It has been seven years now…since I was uprooted from my comfort zone completely. I had started to become complacent, used to being in the same environment, around the same people for almost seven years, thinking I would be set to follow a specific path, mainly suggested to me by my parents but also one I had thought I wanted.
So what is a comfort zone? According to Cambridge Dictionary, it is ‘a situation in which you feel comfortable and in which your ability and determination are not being tested.’
I was jolted out of my comfort zone and forced to rethink and refocus everything. This was truly the first time I had truly decided to choose a path that wasn’t heavily influenced by my parents or what I thought I was supposed to do. At the time I never thought having to leave my a-levels halfway through because I didn’t pass most of my exams, would be the best thing that happened to me.
But it was. I was literally uprooted and moved to a whole new place where I didn’t know anyone, but I was able to figure out the kind of person I wanted to be. Being able to do so without feeling chained to what had surrounded me for six years of my life, including associations that may not have been best for me but I felt obligated to stay in. I didn’t have to be what was expected of me — by those who had known me for a long time in that environment — anymore.
Year 12 was a really rough year, but I’m glad I went through that even though I wasn’t proud of my grades, there was a lot I did that year that did shape the person I am today and I feel as though if I hadn’t gotten through that year, I wouldn’t be the same person I am now.
When I moved to start a new course in Art & Design, it really felt like a second chance to do what I wanted and I tried to work as hard as I could. I knew every moment counted and this was a chance to prove that I could do this.

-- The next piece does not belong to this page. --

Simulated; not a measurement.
{"formula": "AcTh2GeN5", "space_group": "I4/mcm", "property": "orbital make-up of the electronic states", "method": {"name": "r²SCAN, with Löwdin's projections of the states", "program": "our DFT code", "known_error": "In our tests on 61 crystals, our DFT code and VASP agreed within 0.05 eV on a centre and 1 point on a share nine times in ten, but another choice of orbitals often changes a share by 10 to 60% of itself, and typically moves a centre by 0.1 eV, or by 0.3 for an early metal's d and 0.7 for a metal's p."}, "notes": ["Our DFT code projects the states on free atoms' orbitals, made orthogonal by Löwdin's method, and our own script averages over energy, so counts and shares are approximate.", "A shell's centre is the mean energy of the middle 80% of its filled states, over all its element's atoms, and its marks are the means around their 10% and 90% points. Its count includes its share of the bonds, so a formally empty shell has one too.", "What a shell has below the lowest energy that is counted, as in the 2s bands of N, O and F, is left out, so its count can be short.", "Energies are from the valence-band top, and states are counted down to −12 eV, or −17 for Ge 4s. A shell may have gaps between its marks, so its centre is a mean and needn't be a level. Weight in a distant band can pull a mark far out, and the centre too.", "The shares of the highest filled and the lowest empty state are means over any states that are degenerate with them. Those within 0.3 eV can differ, since a flatter band nearby can outweigh that state.", "In reality the 5f states of Th are much changed by spin–orbit coupling and by correlation, which are left out, so their figures are only a rough guide.", "The rest of the states lies in shells that aren't named, such as most elements' outer s, or in no orbital, as between the atoms. Most metals' empty p shells aren't projected on, so their neighbours' counts and shares take in part of that weight.", "The d shells of Ac and Th are wide enough to take in part of the neighbours' states, so their weight in the filled states can be too high.", "The f shell of Ac is empty in the free atom, so its count is mixed in from other states, and its weight in the filled states depends much on the projection.", "The f shell of Th is empty in the free atom, so its count is mixed in from other states, and its weight in the filled states depends much on the projection.", "These states are calculated without spin–orbit coupling, which would split Th 5f and Th 6d.", "The remaining notes are on the crystal's structure and ground state.", "The gap in r²SCAN is typically 20 to 30% too narrow, by our tests."], "values": {"filled_shells": {"Ac 6d": {"electrons_per_atom": 1.2, "centre_eV": -2.49, "lower_mark_eV": -4.8, "upper_mark_eV": -0.9}, "Ac 5f": {"electrons_per_atom": 0.4, "centre_eV": -2.05, "lower_mark_eV": -5.5, "upper_mark_eV": -0.6}, "Th 6d": {"electrons_per_atom": 1.7, "centre_eV": -2.84, "lower_mark_eV": -5.6, "upper_mark_eV": -1.2}, "Th 5f": {"electrons_per_atom": 0.7, "centre_eV": -1.71, "lower_mark_eV": -4.2, "upper_mark_eV": -0.4}, "Ge 4s": {"electrons_per_atom": 0.8, "centre_eV": -9.87, "lower_mark_eV": -15.5, "upper_mark_eV": -6.3}, "Ge 4p": {"electrons_per_atom": 1.1, "centre_eV": -4.0, "lower_mark_eV": -4.7, "upper_mark_eV": -2.6}, "N 2p": {"electrons_per_atom": 4.0, "centre_eV": -2.15, "lower_mark_eV": -4.5, "upper_mark_eV": -0.6}}, "shares_within_0.3_eV_of_the_valence_band_top_percent": {"N 2p": 76, "Th 5f": 11, "Th 6d": 5, "Ac 5f": 2, "the rest": 6}, "shares_within_0.3_eV_of_the_conduction_band_bottom_percent": {"Th 6d": 46, "Th 5f": 27, "N 2p": 9, "Ac 6d": 7, "Ac 5f": 4, "Ge 4p": 2, "the rest": 5}, "shares_of_the_highest_filled_state_percent": {"N 2p": 78, "Th 5f": 12, "Th 6d": 3, "Ac 5f": 1, "the rest": 6}, "shares_of_the_lowest_empty_state_percent": {"Th 6d": 60, "Th 5f": 25, "Ac 6d": 7, "N 2p": 3, "Ac 5f": 2, "the rest": 3}}, "structure": {"cell": {"a": 6.885, "c": 11.481}, "sites": [["Ac", "4a", 0, 0, 0.25], ["Th", "8h", 0.1827, 0.6827, 0], ["Ge", "4b", 0, 0.5, 0.25], ["N", "4c", 0, 0, 0], ["N", "16l", 0.1436, 0.6436, 0.3581]], "relaxed_in": "r²SCAN", "starting_structure": "a calculated one from the Alexandria database"}, "ground_state": {"method": "r²SCAN", "program": "our DFT code", "energy_above_hull_meV_per_atom": 0, "magnetic_order": "none"}, "notes_on_the_results": {"notes": ["r²SCAN puts the empty f levels of Ac and Th too low, so their share of the lowest empty states can be too high."]}, "run_times": {"this_property": ["Our DFT code, r²SCAN single point with density of states (18 atoms, 5×5×5 k-mesh, 10×10×10 k-mesh for the density of states): 34 s on 16 vCPUs (Intel Xeon)."]}}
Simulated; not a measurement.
{"formula": "V5CrAl2", "space_group": "I4/mmm", "property": "optical response and colour of a metal", "method": {"name": "r²SCAN", "program": "our DFT code", "known_error": "In our tests on 21 metals, its reflectance near 633 nm missed the measured one by 4 percentage points in the median, but by 19 to 28 in copper, TiN and AuAl₂, and in an earlier test by 38 in VN."}, "notes": ["The spectrum is that of independent particles, without local fields or spin–orbit coupling. The free electrons' damping isn't calculated, but taken as 0.1 eV. The transitions between bands are smeared by 0.1 eV, and their lifetimes, which would smooth peaks and dips, are left out.", "A reflectance is a flat surface's at normal incidence, and the colour is that of its mirror reflection in daylight. They and ε are means over polarisations. The film is free-standing and has that mean ε, and the sunlight is AM1.5G. The sphere is far smaller than the wavelength, and a value for a range is a mean over photon energy.", "These are the figures of the magnetic order that is given, and can change much with that order. The plasma energy and colour can be far off if the moments are false.", "The lowest plasmon is taken as the first energy at which ε₁ rises through zero with an ε₂ under 2, or under 5 if that zero is sharp. The strongest peak of energy loss can lie far higher. Over 8 eV ε₁ often grazes zero, so the plasmon can be many eV wide, and another zero could have counted. Its energy hasn't been tested against measurement.", "The remaining notes are on the crystal's structure and ground state.", "r²SCAN puts the magnetic metals Cr, Fe and Co too low in energy beside many of their compounds, so one that has been made can seem unstable, most of all where that element is among its competing phases.", "r²SCAN can give a metal moments that are too large, or that the real one lacks, and can choose the wrong order."], "structure": {"cell": {"a": 4.302, "c": 11.774}, "sites": [["V", "2a", 0, 0, 0], ["V", "8g", 0, 0.5, 0.1133], ["Cr", "2b", 0, 0, 0.5], ["Al", "4e", 0, 0, 0.2501]], "relaxed_in": "r²SCAN", "starting_structure": "a calculated one from the Alexandria database"}, "values": {"unscreened_plasma_energy_of_free_electrons_eV": 2.65, "least_unscreened_plasma_energy_over_polarisations_eV": 1.56, "polarisation_of_plasmon_and_onset": "across c", "lowest_plasmon_eV": 18.24, "interband_onset_eV": null, "reflectance_percent": {"450 nm": 58, "550 nm": 60, "633 nm": 63, "650 nm": 62}, "permittivity_at_633_nm": {"ε1": 3.2, "ε2": 40}, "interband_ε2": {"0.5 eV": 14, "0.75 eV": 38, "1 eV": 53, "1.25 eV": 44, "1.5 eV": 38, "2 eV": 38, "3 eV": 21, "5 eV": 7.2}, "colour_CIELAB": {"L*": 82, "a*": 3, "b*": 2, "C*": 3}, "sunlight_absorbed_by_an_opaque_piece_percent": 39, "daylight_through_a_10_nm_film_percent": 14, "width_of_hyperbolic_range_eV": 0.0, "absorption_of_a_small_sphere_in_water_um2_per_um3": {"400 to 700 nm": 9.7, "700 to 1350 nm": 2.8}, "mean_interband_ε2_from_800_to_2500_nm": 40}, "ground_state": {"method": "r²SCAN", "program": "our DFT code", "energy_above_hull_meV_per_atom": 99, "magnetic_order": "antiferromagnetic"}, "repeats": [{"of": "a metal's optical spectrum", "report": ["Where the record gives no value, any figure that this repeat has for it isn't a value either.", "Optical spectrum by independent particles, in VASP with r²SCAN, on the structure that r²SCAN relaxed in our DFT code, without local fields or spin–orbit coupling. It takes from our DFT code what the highest bands add to ε₁. The free electrons' damping isn't calculated, but taken as 0.1 eV. VASP smears the transitions by 0.25 eV, against 0.1 in our DFT code, so more of the lowest ones' absorption can show at 0.5 eV.", "The free electrons' plasma energy is 2.51 eV (2.9 across c and 1.4 along c). The plasmon is given for light polarised across c, where the crystal conducts best. That polarisation's ε₁ first rises through zero at 0.36 eV, but with an ε₂ of 46 that is too damped to count as a plasmon. The lowest zero that is sharp, or has little loss, is the plasmon at 18.19 eV.", "The transitions between bands give a mean ε₂ of 25 at 0.5 eV, 47 at 1 eV, 36 at 2 eV, 21 at 3 eV and 7.5 at 5 eV. Up to 8 eV, it has peaks of 47 at 1.1 eV and 8.1 at 7.1 eV. For light polarised across c, their ε₂ is already over 1 at 0.3 eV, the lowest energy that is looked at, so no onset is given. A clear window, in which it stays under 1 just above the plasmon, is looked for only where the plasmon lies under 5 eV.", "At 633 nm (1.96 eV) the mean ε is 4.3 + 37i, which carries no surface plasmon at this wavelength, so that the quality −ε₁/ε₂ counts as 0, and a flat surface reflects 61%, as a mean over polarisations.", "It reflects 58% at 450 nm, 60% at 550 nm and 61% at 650 nm. In daylight that is a lightness L* of 82, with a* = 1 (red is positive and green negative) and b* = 2 (yellow is positive and blue negative), for a chroma of 2.", "An opaque piece absorbs 40% of sunlight (AM1.5G), and a free film 10 nm thick, with its ε averaged over directions, would pass 14% of daylight.", "A sphere of it in water, far smaller than the wavelength, has a cross-section for absorption, in μm² for each μm³, of 9.7 from 400 to 700 nm and 2.8 from 700 to 1350 nm, as means over photon energy. It has no strong, clear peak between 0.5 and 5 eV, but rises to 64 by 5 eV. The sphere's plasmon needs ε₁ near −3.5 and a small ε₂.", "From 800 to 2500 nm the transitions between bands give a mean ε₂ of 40. Within that range their ε₂ is 25 at 0.5 eV, 38 at 0.75 eV, 47 at 1 eV, 44 at 1.25 eV and 39 at 1.5 eV.", "From 2.11 eV to 2.80 eV, ε₁ is negative for one polarisation and positive for another, and that is the widest of several such stretches. But to count as hyperbolic it has to be larger in size than ε₂ in both, and no such range is 0.05 eV wide. Within that stretch it comes nearest at 2.59 eV, where ε is −1.5 + 25i across c and 1.6 + 27i along c.", "These values are from the mean of the spectra on several k-meshes, whose plasma energies are 2.5, 2.5 and 2.5 eV."]}], "notes_on_the_results": {"notes": ["The free electrons' plasma energy is 2.65 eV (3.0 across c and 1.6 along c). The plasmon is given for light polarised across c, where the crystal conducts best. That polarisation's ε₁ first rises through zero at 0.40 eV, but with an ε₂ of 30 that is too damped to count as a plasmon. The lowest zero that is sharp, or has little loss, is the plasmon at 18.24 eV.", "Up to 8 eV, the mean ε₂ of the transitions between bands has local peaks of 54 at 1.0 eV and 8.4 at 7.1 eV. For light polarised across c, the ε₂ of the transitions between bands is already over 1 at 0.3 eV, the lowest energy that is looked at, so no onset is given. A clear window, in which it stays under 1 just above the plasmon, is looked for only where the plasmon lies under 5 eV.", "The absorption of a small sphere of it in water has no strong, clear peak between 0.5 and 5 eV, but rises to 67 μm² per μm³ by 5 eV. The sphere's plasmon needs ε₁ near −3.5 and a small ε₂.", "From 2.01 eV to 2.39 eV, ε₁ is negative for one polarisation and positive for another, and that is the widest of several such stretches. But to count as hyperbolic it has to be larger in size than ε₂ in both, and no such range is 0.05 eV wide. Within that stretch it comes nearest at 2.31 eV, where ε is −2.0 + 26i across c and 2.0 + 27i along c."]}, "run_times": {"this_property": ["Our DFT code, r²SCAN single point with independent-particle optics (8 atoms, 864 k-points, 108 bands, k·p interpolation between the k-points, spin-polarised): 3.3 min on 4 vCPUs (AMD EPYC)."]}}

There are so many types of comfort zones, sticking to what you know, what you’re sure will work out. Those can be nice and sometimes, they can feel safe. But I realise looking back, that it is the times where I wasn’t comfortable that I was able to discover and nurture aspects of myself that I didn’t realise was there. I grow the most outside of my comfort zone, trying different things, different approaches, different ways of working, considering different perspectives.
It isn’t always easy, and it isn’t supposed to be, but the end result makes it all the more worth it. That fulfilment and personal growth make it worth it.